Not only is Maria Prymachenko among the 20th century’s great self-taught artists, she is an icon of Ukrainian national identity. Her fantastical paintings, praised during her lifetime by the likes of Pablo Picasso, are now found in some of the country’s most important museums. Her work has also been featured on postage stamps and her likeness is immortalized on commemorative coins.
But 25 years after her death, the Russian invasion is threatening Prymachenko’s legacy. Last week, Ukraine’s Foreign Ministry said that several of the artist’s paintings were among those destroyed at a museum in her native region of Ivankiv, about 50 miles northwest of the capital Kyiv, following an attack by Russian forces.

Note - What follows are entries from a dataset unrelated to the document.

DFT results

We ran r2SCAN on r2SCAN+rVV10 geometries on a C atom (in CH3AlCl; bonded to 3 H and Al) of reacted AlMe2Cl (split into CH3AlCl (on O) and CH3 (on Si)) on surface of dried amorphous SiO$_2$, with exposed Si atoms under strain and 1.4 free OH per square nanometre (surface coverage 0.69 nm⁻²) (remark: one small patch, and a learned potential made the glass; the surface is metastable, as it has a lower form; other products may be lower) and found that its ground-state Bader charge of C is -0.71 e, its C Bader charge (core-hole state, incl. hole charge) is -1.40 e and its adsorbate Bader electron gain in the core-hole state (overstates charge transfer) is 0.10.
When a C atom (bonded to 3 H and C; one of 2 alike) of intact adsorbed iPrOH on F-terminated m-HfO$_2$($\bar{1}$11) (18.3 F nm⁻²) (surface coverage 0.76 nm⁻²) is calculated with r2SCAN on r2SCAN+rVV10 geometries (remark: the surface is metastable, as it has a lower form; a bond of the surface opens), the ground-state Bader charge of C is -0.04 e, the C Bader charge (core-hole state, incl. hole charge) is -1.09 e and the adsorbate Bader electron gain in the core-hole state (overstates charge transfer) is 0.08.
We ran r2SCAN on r2SCAN+rVV10 geometries on a C atom (in CF; bonded to F, and to 4 Mo of the surface) of reacted CF2 (split into CF (on Mo) and F (on Mo)) on adsorbate-free Mo(110) (surface coverage 0.89 nm⁻²) (remark: other products may be lower) and found that its ground-state Bader charge of C is -0.33 e, its C Bader charge (core-hole state, incl. hole charge) is -0.69 e and its adsorbate Bader electron gain in the core-hole state (overstates charge transfer) is 1.08.
We ran r2SCAN on r2SCAN+rVV10 geometries on a C atom (in C14H17Ru; bonded to 3 C and Ru; one of 2 alike) of reacted Ru(EtCp)2 (split into C14H17Ru (on Al and Ru) and H (on Ru)) on clean RuAl(110) surface (surface coverage 1.00 nm⁻²) (remark: other products may be lower) and found that its ground-state Bader charge of C is -0.13 e, its C Bader charge (core-hole state, incl. hole charge) is -1.17 e, its adsorbate Bader electron gain in the core-hole state (overstates charge transfer) is 0.85 and its highest minus lowest initial-state C 1s core-level shift (CLS) among like atoms is 0.30 eV.
We ran r2SCAN on r2SCAN+rVV10 geometries on a C atom (in a molecule with no bond to the surface; bonded to 2 C and S) of intact adsorbed PhSH on amorphous Al$_2$O$_3$ with a surface OH density of 7.2 nm⁻² (surface coverage 0.90 nm⁻²) (remark: one small patch, and a learned potential made the glass; the surface is metastable, as it has a lower form) and found that its ground-state Bader charge of C is -0.16 e, its C Bader charge (core-hole state, incl. hole charge) is -1.25 e and its adsorbate Bader electron gain in the core-hole state (overstates charge transfer) is 0.10.
When a C atom (in C8H8O2Ru; bonded to 2 H and 2 C; one of 2 alike) of reacted tricarbonyl(1,3-cyclohexadiene)ruthenium (split into C8H8O2Ru (on Ru) and CO (on Ru)) on adsorbate-free Ru(0001) (surface coverage 0.99 nm⁻²) is calculated with r2SCAN on r2SCAN+rVV10 geometries (remark: other products may be lower; a charge-transfer final state, so the main line may lie higher), the C Bader charge (core-hole state, incl. hole charge) is -1.05 e and the adsorbate Bader electron gain in the core-hole state (overstates charge transfer) is 0.73.
When a C atom (bonded to 2 H, C and Al; one of 3 alike) of intact adsorbed AlEt3 on NH$_2$/NH-terminated a-Si$_3$N$_4$ (4.3 NH$_2$ nm⁻², 4.3 NH nm⁻²) (surface coverage 0.86 nm⁻²) is calculated with r2SCAN on r2SCAN+rVV10 geometries (remark: one small patch, and a learned potential made the glass; the surface is metastable, as it has a lower form), the ground-state Bader charge of C is -0.61 e, the C Bader charge (core-hole state, incl. hole charge) is -1.27 e, the adsorbate Bader electron gain in the core-hole state (overstates charge transfer) is 0.08 and the highest minus lowest initial-state C 1s core-level shift (CLS) among like atoms is 0.38 eV.
When a C atom (bonded to H, 2 C and Hf; one of 5 alike) of intact adsorbed HfCp(NMe2)3 on bare NiAl(110) (coverage 1.08 per nm²) is calculated with r2SCAN on r2SCAN+rVV10 geometries, the ground-state Bader charge of C is -0.27 e and the highest minus lowest initial-state C 1s core-level shift (CLS) among like atoms is 0.30 eV.
We ran r2SCAN on r2SCAN+rVV10 geometries on a C atom (in CH3Ga; bonded to 3 H and Ga) of reacted GaMe3 (split into CH3Ga (on Rh) and 2 × CH3 (on Rh)) on adsorbate-free Rh(111) (surface coverage 1.01 nm⁻²) (remark: other products may be lower) and found that its ground-state Bader charge of C is -0.34 e, its C Bader charge (core-hole state, incl. hole charge) is -1.21 e and its adsorbate Bader electron gain in the core-hole state (overstates charge transfer) is 0.81.
When a C atom (in C9H24HfN3; bonded to 3 H and N; one of 3 alike) of the adsorbed product of the step Si-H* + Hf(NEtMe)4 → Si-Hf(NEtMe)3* + HNEtMe on Si$_{0.5}$Ge$_{0.5}$(100)-2×1 with 1 ML of H (one on every dimer atom) (surface coverage 0.82 nm⁻²) is calculated with r2SCAN on r2SCAN+rVV10 geometries (remark: one random arrangement of the alloy; the product may have lower forms), the ground-state Bader charge of C is 0.39 e, the C Bader charge (core-hole state, incl. hole charge) is -0.76 e, the adsorbate Bader electron gain in the core-hole state (overstates charge transfer) is 0.14 and the highest minus lowest initial-state C 1s core-level shift (CLS) among like atoms is 0.23 eV.
We ran r2SCAN on r2SCAN+rVV10 geometries on a C atom (bonded to 2 H, C and S) of intact adsorbed EtSH on clean AlN(10$\bar{1}$0) surface (surface coverage 1.08 nm⁻²) (remark: at best metastable, as a reacted form is lower) and found that its ground-state Bader charge of C is -0.13 e, its C Bader charge (core-hole state, incl. hole charge) is -1.06 e and its adsorbate Bader electron gain in the core-hole state (overstates charge transfer) is 0.23.
We ran r2SCAN on r2SCAN+rVV10 geometries on a C atom (in C5H8O2; bonded to 3 H and C; one of 2 alike) of reacted acetylacetone (enol) (inserted into a surface Si-Si bond) on Si(100)-(2×1), with one NH2 and one H on each dimer, and every NH2 on the same side of the row (coverage 0.85 per nm²) (remark: other products may be lower) and found that its ground-state Bader charge of C is -0.01 e, its C Bader charge (core-hole state, incl. hole charge) is -1.13 e, its adsorbate Bader electron gain in the core-hole state (overstates charge transfer) is 0.15 and its highest minus lowest initial-state C 1s core-level shift (CLS) among like atoms is 0.07 eV.
We ran r2SCAN on r2SCAN+rVV10 geometries on a C atom (in a molecule with no bond to the surface; bonded to 3 H and C; one of 2 alike) of intact adsorbed Ru(EtCp)2 on amorphous InGaZnO$_4$ with a surface OH density of 6.9 nm⁻² (surface coverage 0.86 nm⁻²) (remark: one small patch, and a learned potential made the glass; the surface is metastable, as it has a lower form) and found that its ground-state Bader charge of C is -0.05 e, its C Bader charge (core-hole state, incl. hole charge) is -1.12 e, its adsorbate Bader electron gain in the core-hole state (overstates charge transfer) is 0.07 and its highest minus lowest initial-state C 1s core-level shift (CLS) among like atoms is 0.05 eV.
We ran r2SCAN on r2SCAN+rVV10 geometries on a C atom (in CHO2; bonded to H and 2 O) of reacted HCOOH (split into CHO2 (on Ta) and H (on N)) on clean, distorted cubic TaN(100) surface (surface coverage 0.65 nm⁻²) (remark: the thin slab distorts; the surface is metastable, as it has a lower form; other products may be lower) and found that its ground-state Bader charge of C is 1.65 e, its C Bader charge (core-hole state, incl. hole charge) is 0.36 e and its adsorbate Bader electron gain in the core-hole state (overstates charge transfer) is 1.06.
We ran r2SCAN on r2SCAN+rVV10 geometries on a C atom (in C2H5S; bonded to 3 H and C) of reacted EtSH (split into C2H5S (on In) and H (on O)) on clean In$_2$O$_3$(111) (bixbyite, space group Ia-3) (surface coverage 0.56 nm⁻²) (remark: other products may be lower) and found that its ground-state Bader charge of C is 0.10 e, its C Bader charge (core-hole state, incl. hole charge) is -1.10 e and its adsorbate Bader electron gain in the core-hole state (overstates charge transfer) is 0.18.
When a C atom (bonded to H and 2 C; one of 5 alike) of intact adsorbed aniline on clean Si-Co-Si trilayer-terminated CoSi$_2$(111) (surface coverage 0.91 nm⁻²) is calculated with r2SCAN on r2SCAN+rVV10 geometries, the ground-state Bader charge of C is 0.01 e, the C Bader charge (core-hole state, incl. hole charge) is -1.26 e, the adsorbate Bader electron gain in the core-hole state (overstates charge transfer) is 0.64 and the highest minus lowest initial-state C 1s core-level shift (CLS) among like atoms is 0.24 eV.
When a C atom (in C6H18HfN3; bonded to 3 H and N; C-N 1.45 Å) of the adsorbed product of the step Hf(NMe2)4 → Hf(NMe2)3* + NMe2* on adsorbate-free Ir(111) (surface coverage 0.98 nm⁻²) is calculated with r2SCAN on r2SCAN+rVV10 geometries (remark: the product may have lower forms), the ground-state Bader charge of C is 0.39 e.
When a C atom (bonded to 3 H and C) of gaseous tricarbonyl(methylcyclopentadienyl)manganese (Mn(MeCp)(CO)3) (isolated molecule) is calculated with r2SCAN on r2SCAN+rVV10 geometries, the ground-state Bader charge of C is 0.07 e and the C Bader charge (core-hole state, incl. hole charge) is -1.12 e.
We ran r2SCAN on r2SCAN+rVV10 geometries on a C atom (bonded to 3 H and N; one of 6 alike) of intact adsorbed SiH(NMe2)3 on adsorbate-free Cu(111) (surface coverage 1.14 nm⁻²) and found that its ground-state Bader charge of C is 0.41 e, its C Bader charge (core-hole state, incl. hole charge) is -0.77 e and its adsorbate Bader electron gain in the core-hole state (overstates charge transfer) is 0.41.
When the C$_{\mathrm{O}}$–C$_{\mathrm{O}}$ complex in monoclinic Ga$_2$O$_3$ (charge +2, on the O site with 3 Ga at 1.84 to 1.94 Å, atom: C with 1 C at 1.25 Å and 1 Ga at 2.01 Å, part of the defect) is calculated with r2SCAN (remark: leaves out electrons in basins with no nucleus), the ground-state Bader charge of C is -0.08 e.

A video widely circulated online appears to show flames engulfing the one-story institution, which had previously described Prymachenko’s work as the “pride of the museum.” Her brightly-colored, almost childlike depictions of flora and fauna – as well as of farmers tending crops and plowing fields – were among the items initially thought to have been lost.
But reports have since emerged suggesting that an act of bravery may have saved more than a dozen of her works from the blaze. In fact, the Maria Prymachenko Family Foundation, which manages the artist’s catalog and is run by her great-granddaughter Anastasiia, believes that all the museum’s Prymachenko paintings were rescued from the building by a local resident.
“One heroic man managed to take the paintings away from the fire,” said lawyer Natalia Gnatiuk, one of the foundation’s partners, via phone from western Ukraine, where she has sought refuge. “There are 14 of them, but they are still not safe.” (Two ceramic works are believed to have been destroyed, however.)
CNN has been unable to independently corroborate this account. And while Gnatiuk said that her foundation had been in regular contact with the man, they have since lost touch as fighting continues in the suburbs north of Kyiv. She declined to name him or comment on the art’s possible whereabouts, fearing for the safety of both.
“After this war finishes, this is the first heroic story we will tell,” she added.
‘They hate our culture’
Prymachenko’s paintings are considered a prominent example of European “naïve art,” a term used to describe work by artists without formal training. Born into poverty in 1908, the painter rose from humble beginnings to earn the prestigious title of People’s Artist of Ukraine in 1970, when the country was under Soviet control.
Although best known inside her home country, Prymachenko’s work was shown in cities around Europe during her nearly six-decade career. In 1936, after visiting an exhibition of her paintings in Paris, Pablo Picasso is widely reported to have said: “I bow down before the artistic miracle of this brilliant Ukrainian.”